No matter the project and no matter how much work you’ve done in the test environment, additional testing will always be necessary in the live environment before and after the product’s launch date. On a website, for example, live testing will involve typical tasks – like performing searches, page navigation, registering as a new customer, logging into the customer account, putting through a purchase and checking the order details – are all captured correctly.  Inevitably, this creates test data in the client’s live production environment, which is of no use to anyone once the test is successfully performed and is just sitting there, cluttering up the system.

Can we avoid this? No, we probably can’t. So what are the options for getting rid of this data? Connecting to a test database which is a copy of the live one, even if it is only for a short period of time, is not really doable.  The site is live and may be experiencing genuine traffic at any point in time, which cannot be diverted to a test database.  How about if we run scripts at regular intervals to delete the test data?  Obviously, there is a very real need to remove such data.  System administrators have access to user and transaction records and can see such test data.  Some types of test data, like a product reviews or something, they could be seen on the website itself.  This is clearly unacceptable.

Test data, if left untouched and unhandled, may interfere with the client’s business intelligence.  The interference may be quite significant for a more dynamic site that undergoes frequent maintenance and upgrades and as a result has more test data on it.  So what could we do?


We will need a good Test Data Management strategy, covering the following points:

Creating test data in live environments: Depending on the type of environment and the type of testing required (performance, functional or data warehouse); new data may have to be created.  This strategy should decide on the exceptions under which projects can create new data, the type of tools required for data creation, and the necessary approval mechanisms to enable the same

Cleaning up test data post testing completion: In order to test all the necessary scenarios, test data may have to be modified in certain cases, which can lead to the existence of altered test data at the end of project testing.  A clear methodology and approach needs to be in place, with set guidelines, to ensure when and how the cleaning up of test data needs to be done after test completion.  Based on the prescribed data integrity guidelines, there will be instances when the altered test data cannot be, or should not be, cleaned up.

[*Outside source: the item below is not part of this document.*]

Computed values

When monoclinic SrAl2O4 (space group C2) (ε_biax = +1.5% in the (010) plane, all other strains zero) is calculated with MGGAC, the calculated smallest direct gap is 5.239 eV. In experiments on unstrained SrAl2O4 (P21), the band gap is 6.5 eV. We ran r²SCAN on tetragonal Y2NBi (space group P4/nmm) and found that its volume is 23 Å³ per atom. We ran PET-OMAD-S (machine-learned potential) on rhombohedral Zr2N (space group R-3m) and found that its volume is 16 Å³ per atom. We ran PBEsol on trigonal Cd2HgZn3Se6 (space group P3m1) and found that its volume is 25 Å³ per atom. When orthorhombic Fe5Ru (space group Cmmm) is calculated with PET-OMat-S (machine-learned potential), the bulk modulus is 150 GPa. When monoclinic KAgO2 (space group C2/m) is calculated with r²SCAN, the volume is 16 Å³ per atom. We ran HSE06 on gamma-TaNO and found that its calculated band gap is 3.4 eV. As measured, it has a band gap of 2.03 eV (powder, optical). When monoclinic K2CaHfS4 (space group P2/m) is calculated with PBEsol (remark: doubtful), the static permittivity is 19. We ran HISS on cubic CuAl (space group Pm-3m) (biaxially strained by +0.8% in the (001) plane) (remark: doubtful) and found that its energy relative to the unstrained cell is 0.387 meV/atom. When monoclinic HfZrPtTeS5 (space group Cm) is calculated with rVV10, the volume is 24 Å³ per atom. We ran r²SCAN+D3(BJ) on monoclinic TeSe2 (space group C2) (uniaxial ε_[010] = +1.6%, ε_⊥ = 0) and found that its calculated band gap is 0.8 eV. When Sc2Ni2Sn (space group Cmmm) is calculated with PBEsol, the lowest optical phonon at the zone centre (negative if imaginary) is 99.67 cm⁻¹. When rhombohedral SrY2P (space group R-3m) is calculated with MACE-MPA-0 (machine-learned potential), the lowest optical phonon at the zone centre (negative if imaginary) is 16.34 cm⁻¹. We ran HSE06 on ZnAl2Se4 (space group P-42m) (+0.75% uniaxial strain along [110]) and found that its volume is 24 Å³ per atom. In experiments on unstrained ZnAl2Se4 (I-4), the volume is 23.58 Å³/atom (diffraction). When orthorhombic ordered BaS0.25Se0.75 (space group Cmmm) (ε_biax = +2.4% in the (100) plane, all other strains zero) is calculated with PBEsol, the static permittivity is 16. When rhombohedral ZnInF6 (space group R-3) (+5.4% shear, axes [0001] and [1-100]) is calculated with r²SCAN, the lowest optical phonon at the zone centre (negative if imaginary) is 108.6 cm⁻¹. When B2PSb (space group R3m) is calculated with optB88-vdW, the calculated smallest direct gap is 0.935 eV. When ZnInAlS4 (space group I-4) (-1.5% biaxial strain in the (100) plane) is calculated with HSE06, the calculated band gap is 3.3 eV. We ran r²SCAN on PdPtGe2 (space group Pmn21) and found that its density of states within about 0.4 eV of the Fermi level is 0.268 states/eV per atom, its highest zone-centre vibration of the computed cell is 246.3 cm⁻¹ and its energy of mixing from PtGe and PdGe in the Pnma structure is -14.36 meV/atom. When trigonal Ti2Sn3S10 (space group P-3m1) is calculated with LDA (remark: without LO-TO splitting), the top optical phonon is 377 cm⁻¹. When hexagonal LaNiZn4 (space group P-6m2) is calculated with OFR2, the volume is 17 Å³ per atom. We ran r²SCAN0 on Cs2CaMgSb2 (space group P-4m2) (on the lattice of Cs2CaMgBi2) and found that its calculated band gap is 2.5 eV. When hexagonal V2Pt3Ir3 (space group P-6m2) is calculated with LDA (remark: doubtful: it includes the strain energy of another functional's geometry), the energy of formation is -0.4 eV per atom. We ran r²SCAN on hexagonal Sc2AsTe (space group P63/mmc) and found that its density of states within about 0.2 eV of the Fermi level is 0.527 states/eV per atom. We ran PET-OMAD-S (machine-learned potential) on tetragonal Zr4TiGa (space group P4/mmm) and found that its volume is 20 Å³ per atom. When HfAuAgZn (space group F-43m) (on the lattice of HfAuCuZn) is calculated with r²SCAN (remark: without LO-TO splitting), the top optical phonon is 167 cm⁻¹. We ran SevenNet-0 (machine-learned potential) on Cd2Mg3ZnTe6 (space group P1) and found that its bulk modulus is 36 GPa. When tetragonal ordered ZnS0.5Se0.25Te0.25 (space group P4mm) is calculated with PBEsol, the energy of formation is -0.4 eV per atom. When cubic perovskite BaMoO3 (space group Pm-3m) is calculated with HSE12s+SOC, the volume is 13 Å³ per atom. We ran PBEsol on tetragonal ordered Sn0.375Ge0.625 (space group P-4m2) (remark: without LO-TO splitting) and found that its top optical phonon is 249 cm⁻¹. We ran r²SCAN on cubic Ta3Ag (space group Pm-3n) and found that its density of states within about 0.2 eV of the Fermi level is 1.463 states/eV per atom. When rhombohedral Al3PO7 (space group R3m) is calculated with HSE06, the calculated band gap is 7.4 eV.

Managing data requirements of conflicting projects: A clear guideline and mechanism needs to be in place to decide on which project should go for testing first, based on data dimension parameters, to avoid delays or soaring costs.

Controlling the provisioning of data to required projects: A smart data provisioning mechanism can solve this problem effectively. The control mechanism should be applicable for both newly created data and existing test data. The mechanism can be as simple as blocking a set of customers for a specific projects or as complex as sampling based on multiple dimensions.

Data privacy and protection: There are several tools available in the market for this; however, the scale and volume of test data should decide the mechanism to be adopted. In the scenario of testing being outsourced or offshored, it is essential that the organization, along with the service provider, jointly decide the data privacy mechanism, rather than treating it as an afterthought or individual priority.


Overall, I think the way to create test data for a live environment would have to be determined after taking into consideration the specific end user concerns, functionalities, and reports specific to the particular application under test.  All parties should agree to create a defined list of test data of all possible types – user names, products, general textual matter, etc. – and decided to use only this pre-defined list when testing in live environments.  The list can then be published across the organization and also be used to inform the clients of the exercise.  System administrators will be advised to ignore such data when processing reports or performing other administrative duties. However, it should be noted that this may not be an effective or efficient option for very large businesses.

Test Data Management is a key component in ensuring high system and application quality and reliability. A good Test Data Management solution could help rapidly reduce inefficiencies while extracting greater value from test data available in an organized, secure, consistent and controlled manner.